Think today's technologically sophisticated new vehicles are getting too expensive?
Fine. Don't buy one.
Instead, consider a less sophisticated new vehicle, such as the Dodge Grand Caravan minivan, which, 12 years into its life cycle, refuses to retire. A 2019 model can be had for about $10,000 less than the average new vehicle, with seating for seven, side-curtain airbags, a five-year warranty and new-car smell, standard.
Or take your pick of certified pre-owned vehicles, just back from being babied on three-year leases. They're abundant, and while their prices are climbing, the slope isn't as steep as for new vehicles. The average transaction price for a 3-year-old used vehicle was $22,489 in the second quarter, according to Edmunds, a $13,000-plus savings off new.

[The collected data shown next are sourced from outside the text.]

Relaxed structures: ScAlO3

In ScAlO3, every Sc atom was replaced by La or Bi. Each began in the structure of ScAlO3, and the atoms and the lattice relaxed within its symmetry.

ScAlO3 (P21/m), relaxed in HSE06 (our DFT code):
{"group": "P2_1/m", "cell": {"a": 5.155, "b": 3.234, "c": 7.428, "beta": 107.4}, "sites": [["Al", "2e", 0.4751, 0.75, 0.8344], ["O", "2e", 0.1926, 0.75, 0.6126], ["O", "2e", 0.2356, 0.25, 0.2434], ["O", "2e", 0.3495, 0.25, 0.8936], ["Sc", "2e", 0.0475, 0.75, 0.3257]]}

ScAlO3 (P21/m), relaxed in PBEsol (our DFT code):
{"group": "P2_1/m", "cell": {"a": 5.155, "b": 3.226, "c": 7.438, "beta": 107.39}, "sites": [["Al", "2e", 0.4751, 0.75, 0.8341], ["O", "2e", 0.1931, 0.75, 0.6115], ["O", "2e", 0.2347, 0.25, 0.2444], ["O", "2e", 0.3465, 0.25, 0.894], ["Sc", "2e", 0.048, 0.75, 0.3266]]}

ScAlO3 (P21/m), relaxed in GAM (VASP):
{"group": "P2_1/m", "cell": {"a": 5.223, "b": 3.276, "c": 7.483, "beta": 107.36}, "sites": [["Al", "2e", 0.4759, 0.75, 0.8333], ["O", "2e", 0.1934, 0.75, 0.6119], ["O", "2e", 0.2356, 0.25, 0.2429], ["O", "2e", 0.3544, 0.25, 0.8918], ["Sc", "2e", 0.048, 0.75, 0.3255]]}

ScAlO3 (P21/m), relaxed in r2SCAN+D3(BJ) (our DFT code):
{"group": "P2_1/m", "cell": {"a": 5.139, "b": 3.227, "c": 7.415, "beta": 107.37}, "sites": [["Al", "2e", 0.4752, 0.75, 0.8348], ["O", "2e", 0.1954, 0.75, 0.6118], ["O", "2e", 0.2336, 0.25, 0.2417], ["O", "2e", 0.3487, 0.25, 0.8939], ["Sc", "2e", 0.0474, 0.75, 0.3255]]}

LaAlO3 (P21/m), relaxed in HSE06 (our DFT code):
{"group": "P2_1/m", "cell": {"a": 5.63, "b": 3.906, "c": 6.803, "beta": 110.44}, "sites": [["Al", "2e", 0.4945, 0.75, 0.8449], ["La", "2e", 0.0168, 0.75, 0.2622], ["O", "2e", 0.1948, 0.25, 0.1626], ["O", "2e", 0.1975, 0.75, 0.6342], ["O", "2e", 0.4714, 0.25, 0.8784]]}

LaAlO3 (P21/m), relaxed in GAM (VASP):
{"group": "P2_1/m", "cell": {"a": 5.695, "b": 3.94, "c": 6.929, "beta": 110.68}, "sites": [["Al", "2e", 0.4935, 0.75, 0.8446], ["La", "2e", 0.0241, 0.75, 0.2678], ["O", "2e", 0.1979, 0.75, 0.6344], ["O", "2e", 0.2022, 0.25, 0.1721], ["O", "2e", 0.4666, 0.25, 0.8808]]}

BiAlO3 (P21/m), relaxed in HSE06 (our DFT code):
{"group": "P2_1/m", "cell": {"a": 5.903, "b": 3.616, "c": 6.553, "beta": 109.57}, "sites": [["Al", "2e", 0.4792, 0.75, 0.8272], ["Bi", "2e", 0.1016, 0.75, 0.2968], ["O", "2e", 0.179, 0.75, 0.6334], ["O", "2e", 0.3178, 0.25, 0.3298], ["O", "2e", 0.4444, 0.75, 0.0998]]}

BiAlO3 (P21/m), relaxed in PBEsol (our DFT code):
{"group": "P2_1/m", "cell": {"a": 5.872, "b": 3.593, "c": 6.591, "beta": 110.51}, "sites": [["Al", "2e", 0.4843, 0.75, 0.8268], ["Bi", "2e", 0.0897, 0.75, 0.2915], ["O", "2e", 0.1769, 0.75, 0.6337], ["O", "2e", 0.3173, 0.25, 0.3333], ["O", "2e", 0.433, 0.75, 0.0937]]}

BiAlO3 (P21/m), relaxed in r2SCAN (our DFT code):
{"group": "P2_1/m", "cell": {"a": 5.901, "b": 3.607, "c": 6.562, "beta": 110.11}, "sites": [["Al", "2e", 0.4813, 0.75, 0.8269], ["Bi", "2e", 0.0964, 0.75, 0.2938], ["O", "2e", 0.1784, 0.75, 0.6335], ["O", "2e", 0.3186, 0.25, 0.3319], ["O", "2e", 0.4408, 0.75, 0.0978]]}

BiAlO3 (P21/m), relaxed in GAM (VASP):
{"group": "P2_1/m", "cell": {"a": 6.032, "b": 3.722, "c": 6.682, "beta": 108.78}, "sites": [["Al", "2e", 0.4744, 0.75, 0.8304], ["Bi", "2e", 0.11, 0.75, 0.3039], ["O", "2e", 0.1816, 0.75, 0.639], ["O", "2e", 0.3164, 0.25, 0.3165], ["O", "2e", 0.4635, 0.75, 0.1055]]}

BiAlO3 (P21/m), relaxed in r2SCAN+D3(BJ) (our DFT code):
{"group": "P2_1/m", "cell": {"a": 5.869, "b": 3.585, "c": 6.536, "beta": 110.53}, "sites": [["Al", "2e", 0.4834, 0.75, 0.8264], ["Bi", "2e", 0.0917, 0.75, 0.2906], ["O", "2e", 0.178, 0.75, 0.6326], ["O", "2e", 0.3178, 0.25, 0.3335], ["O", "2e", 0.4358, 0.75, 0.0955]]}

BiAlO3 (P21/m), relaxed in LDA (CP2K):
{"group": "P2_1/m", "cell": {"a": 5.821, "b": 3.568, "c": 6.564, "beta": 111.04}, "sites": [["Al", "2e", 0.4851, 0.75, 0.8283], ["Bi", "2e", 0.0874, 0.75, 0.2907], ["O", "2e", 0.1744, 0.75, 0.6363], ["O", "2e", 0.3214, 0.25, 0.334], ["O", "2e", 0.4348, 0.75, 0.0932]]}

Relaxed surfaces of CaZn11 (I41/amd)

Miller indices refer to the conventional cell with roughly a = 10.6 Å, c = 6.8 Å. A slab's termination, or an adsorbate's site, needn't be the most stable one. Unless it was free, the lattice is the bulk crystal's, which may come from another functional.

A (110) slab (8 Ca and 88 Zn atoms), relaxed in r2SCAN:
96
Lattice="6.7294 0 0 0 14.8648 0 0 0 29.8848" pbc="T T F"
Ca 0.841 13.007 7.724
Zn 4.206 13.007 7.725
Zn 5.473 0.467 8.067
Zn 2.938 10.681 8.067
Zn 6.03 2.941 8.409
Zn 2.382 8.207 8.409
Zn 1.182 1.213 8.616
Zn 0.5 9.936 8.616
Zn 3.63 2.311 8.654
Zn 4.782 8.837 8.654
Zn 1.594 3.653 9.202
Zn 0.089 7.495 9.202
Zn 5.125 11.185 9.327
Zn 3.287 14.828 9.327
Zn 6.305 5.034 9.808
Zn 2.106 6.115 9.808
Zn 2.911 12.364 10.067
Zn 5.501 13.65 10.067
Zn 3.845 4.266 10.326
Zn 4.567 6.883 10.326
Zn 0.503 11.692 10.624
Zn 1.18 14.321 10.624
Zn 2.469 1.839 11.22
Zn 5.943 9.31 11.22
Ca 5.831 1.822 11.324
Ca 2.581 9.327 11.324
Zn 1.207 4.276 11.772
Zn 0.475 6.873 11.772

Yes, the affordability of new vehicles is a concern for the industry and the economy, especially as wages stagnate, interest rates rise and payment periods stretch out.
But between automakers and dealers, the industry has developed a sustainable ecosystem to segment the market, preserve consumer choice and share the profits equitably.
Automakers can cater to the biggest budgets with high-margin advanced vehicles and to the more modest ones with legacy products such as the Grand Caravan or Volkswagen Tiguan Limited, whose costs have been fully amortized. Dealers can draw prudent premium buyers to their well-contented CPO inventory and steer economy buyers to the rest of their used-car lots.
Somewhere out on the fringe are the new subscription models, where the customer who wants it all and can afford it all can have it all.
The profit margins are thick in each column.
You can't blame automakers for rising prices. They have an affordability problem, too. Product development and technology costs are escalating, making it more difficult to serve all price and product segments with the latest goodies. Reckless discounting would only put them back where they were in the mid-2000s: the brink.
But look at the market as a system of new and used, cutting edge and time-tested, automaker and dealer, and it's clear the industry can be bold, disciplined and profitable at the same time, while the consumer is still well-served.